Given how Time hyped Obama to death, you would think that they would have had him somewhere in the top spots for his first year in office. I guess they realize that Obama is becoming one hell of a disappointment and they would rather not remind readers that they had a major hand in foisting him on the public.  Sorry, Time but some of us remember all those cover stories too well.

From Time Magazine
Bernanke is the 56-year-old chairman of the Federal Reserve, the central bank of the U.S., the most important and least understood force shaping the American — and global — economy. Those green bills featuring dead Presidents are labeled "Federal Reserve Note" for a reason: the Fed controls the money supply. It is an independent government agency that conducts monetary policy, which means it sets short-term interest rates — which means it has immense influence over inflation, unemployment, the strength of the dollar and the strength of your wallet. And ever since global credit markets began imploding, its mild-mannered chairman has dramatically expanded those powers and reinvented the Fed.
Professor Bernanke of Princeton was a leading scholar of the Great Depression. He knew how the passive Fed of the 1930s helped create the calamity — through its stubborn refusal to expand the money supply and its tragic lack of imagination and experimentation.

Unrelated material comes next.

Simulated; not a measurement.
{"material": "amorphous Al₅₄Si₄₆ oxynitride with 36% N", "family": "silicate, aluminate and oxynitride glasses", "design": {"Al": 54, "Mg": 0, "Sr": 0, "La": 0, "Y": 0, "Sc": 0, "Ta": 0, "Ti": 0, "nitrogen": 36}, "nominal_atomic_percent": {"Al": 21.9, "Si": 18.65, "O": 38.05, "N": 21.4}, "method": "One small cell of this glass, which a learned potential quenched from the melt. r²SCAN in the DFT code relaxed the atoms without spin, in a cell whose volume the potential had set, and HSE06 was run on the result. A gap lies between a cell's highest filled and lowest empty levels at Γ, so tail and defect states count. The formation energy is from the elements' crystals and O₂ and N₂ molecules, with no correction. The quench is many orders of magnitude faster than any real melt's, and the glass has no hydrogen or pores, so a deposited film may be denser or lighter. This composition may crystallise, unmix or lose nitrogen when it is really melted.", "check_against_measurements": "None of these values has been checked against measurements.", "atoms_in_the_cell": {"Al": 17, "N": 17, "O": 30, "Si": 15}, "shows_crystalline_order": false, "formation_energy_ev_per_atom": -2.287, "r2scan_gap_ev": 3.714, "hse06_gap_ev": 4.652, "relaxation": {"converged": true, "steps": 5, "energy_change_ev": -0.093, "largest_force_left_ev_per_angstrom": 0.07}, "structure_from_the_learned_potential": {"cubic_cell_side_angstrom": 9.796, "positions_angstrom": {"Al": [[2.738, 3.45, 7.378], [7.447, 3.454, 6.371], [5.057, 5.401, 7.144], [2.422, 5.658, 5.255], [0.249, 7.745, 5.375], [6.214, 5.255, 0.344], [5.228, 1.106, 0.957], [1.533, 9.388, 7.701], [4.071, 6.95, 2.604], [5.089, 2.761, 5.404], [7.965, 4.986, 2.615], [7.095, 7.481, 2.487], [9.794, 5.315, 7.121], [7.348, 0.39, 5.777], [0.647, 5.414, 0.605], [9.146, 7.495, 9.313], [2.471, 0.715, 2.491]], "N": [[4.74, 5.333, 1.735], [8.3, 2.529, 7.654], [8.353, 8.783, 2.095], [6.648, 3.753, 2.848], [5.448, 8.115, 2.674], [1.832, 2.396, 1.817], [4.156, 3.211, 3.846], [2.357, 4.789, 0.44], [3.361, 7.396, 0.854], [6.265, 0.938, 2.582], [8.672, 1.884, 2.497], [6.879, 2.169, 5.079], [4.937, 5.681, 8.928], [7.225, 0.999, 0.154], [8.332, 4.994, 6.089], [1.065, 1.319, 7.191], [9.595, 2.546, 9.745]], "O": [[8.37, 7.698, 5.895], [9.558, 4.388, 1.887], [1.711, 4.132, 4.722], [3.401, 2.437, 6.045], [3.062, 2.635, 8.879], [7.423, 6.111, 1.331], [3.546, 0.366, 1.04], [4.466, 2.794, 1.217], [6.978, 3.725, 9.796], [5.712, 3.774, 6.72], [1.611, 1.539, 4.387], [3.355, 5.034, 6.696], [0.974, 3.846, 7.501], [6.837, 0.141, 7.404], [1.219, 9.388, 2.2], [0.26, 8.603, 8.455], [3.032, 9.007, 8.409], [1.368, 9.048, 5.868], [6.06, 9.405, 4.95], [1.06, 6.38, 6.174], [5.991, 6.414, 6.08], [7.567, 6.293, 3.814], [3.81, 0.357, 3.609], [9.55, 5.799, 8.841], [7.498, 8.022, 9.219], [5.289, 9.35, 9.56], [0.245, 7.092, 1.088], [0.32, 7.409, 3.69], [3.213, 6.531, 4.025], [9.022, 0.513, 5.21]], "Si": [[7.891, 2.513, 9.298], [3.73, 5.83, 0.315], [6.816, 9.416, 8.878], [0.15, 2.702, 1.63], [2.645, 2.854, 4.552], [0.17, 8.219, 2.334], [7.503, 6.363, 5.522], [0.749, 0.787, 5.602], [7.833, 0.538, 1.781], [0.166, 2.457, 8.03], [3.695, 8.821, 0.048], [5.3, 9.521, 3.561], [7.18, 2.262, 3.397], [4.973, 3.847, 2.517], [2.829, 3.126, 0.605]]}}, "structure_relaxed_by_dft": {"cubic_cell_side_angstrom": 9.796, "positions_angstrom": {"Al": [[2.743, 3.441, 7.387], [7.456, 3.458, 6.372], [5.052, 5.433, 7.135], [2.427, 5.644, 5.261], [0.259, 7.72, 5.367], [6.201, 5.249, 0.338], [5.228, 1.09, 0.96], [1.538, 9.383, 7.707], [4.066, 6.945, 2.621], [5.094, 2.791, 5.417], [7.962, 4.991, 2.59], [7.08, 7.475, 2.469], [9.796, 5.306, 7.126], [7.353, 0.385, 5.779], [0.658, 5.434, 0.602], [9.142, 7.52, 9.303], [2.464, 0.711, 2.514]], "N": [[4.754, 5.351, 1.732], [8.31, 2.531, 7.651], [8.343, 8.785, 2.118], [6.645, 3.756, 2.838], [5.44, 8.103, 2.669], [1.829, 2.392, 1.811], [4.16, 3.251, 3.87], [2.366, 4.789, 0.43], [3.337, 7.403, 0.874], [6.262, 0.926, 2.586], [8.658, 1.882, 2.485], [6.868, 2.165, 5.081], [4.943, 5.72, 8.919], [7.228, 0.993, 0.15], [8.336, 4.998, 6.088], [1.08, 1.322, 7.189], [9.596, 2.506, 9.746]], "O": [[8.383, 7.694, 5.879], [9.555, 4.378, 1.88], [1.702, 4.108, 4.757], [3.417, 2.431, 6.05], [3.061, 2.614, 8.889], [7.42, 6.106, 1.314], [3.543, 0.364, 1.048], [4.458, 2.8, 1.223], [6.988, 3.733, 9.77], [5.724, 3.794, 6.732], [1.632, 1.523, 4.386], [3.362, 5.019, 6.698], [0.977, 3.848, 7.536], [6.825, 0.151, 7.403], [1.195, 9.411, 2.187], [0.234, 8.662, 8.469], [3.037, 8.997, 8.411], [1.36, 9.04, 5.866], [6.098, 9.366, 4.933], [1.069, 6.372, 6.184], [5.985, 6.419, 6.042], [7.569, 6.285, 3.797], [3.81, 0.323, 3.621], [9.565, 5.822, 8.842], [7.484, 8.014, 9.199], [5.287, 9.363, 9.574], [0.258, 7.113, 1.081], [0.344, 7.403, 3.679], [3.203, 6.516, 4.034], [9.025, 0.539, 5.21]], "Si": [[7.892, 2.509, 9.291], [3.734, 5.848, 0.317], [6.8, 9.411, 8.869], [0.145, 2.692, 1.62], [2.651, 2.849, 4.573], [0.164, 8.227, 2.33], [7.505, 6.367, 5.516], [0.755, 0.776, 5.604], [7.818, 0.531, 1.781], [0.167, 2.452, 8.029], [3.682, 8.819, 0.054], [5.304, 9.495, 3.567], [7.161, 2.257, 3.396], [4.967, 3.869, 2.525], [2.826, 3.129, 0.608]]}}, "run_times": ["a learned potential's quench at 7 K/ps in LAMMPS, 4 melts to a run, 4 runs (402 atoms): 4,252 to 4,402 s each on 4 vCPUs (AMD EPYC).", "a learned potential's quench of 6 small cells in LAMMPS (79 atoms): 249 s on 4 vCPUs (AMD EPYC).", "r²SCAN relaxation, 6 runs (79 to 81 atoms): 17 to 72 s each on 16 vCPUs (AMD EPYC, Intel Xeon).", "r²SCAN single point, 6 runs (79 to 81 atoms): 5 to 10 s each on 16 vCPUs (AMD EPYC).", "HSE06 single point, 6 runs (79 to 81 atoms): 10 to 32 s each on 16 vCPUs (AMD EPYC, Intel Xeon)."]}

Chairman Bernanke of Washington was determined not to be the Fed chairman who presided over Depression 2.0. So when turbulence in U.S. housing markets metastasized into the worst global financial crisis in more than 75 years, he conjured up trillions of new dollars and blasted them into the economy; engineered massive public rescues of failing private companies; ratcheted down interest rates to zero; lent to mutual funds, hedge funds, foreign banks, investment banks, manufacturers, insurers and other borrowers who had never dreamed of receiving Fed cash; jump-started stalled credit markets in everything from car loans to corporate paper; revolutionized housing finance with a breathtaking shopping spree for mortgage bonds; blew up the Fed's balance sheet to three times its previous size; and generally transformed the staid arena of central banking into a stage for desperate improvisation. He didn't just reshape U.S. monetary policy; he led an effort to save the world economy.
Time’s Person of the Year runner-ups were, General Stanley McChrystal, The Chinese Worker, Nancy Pelosi (say what?) and Usain Bolt.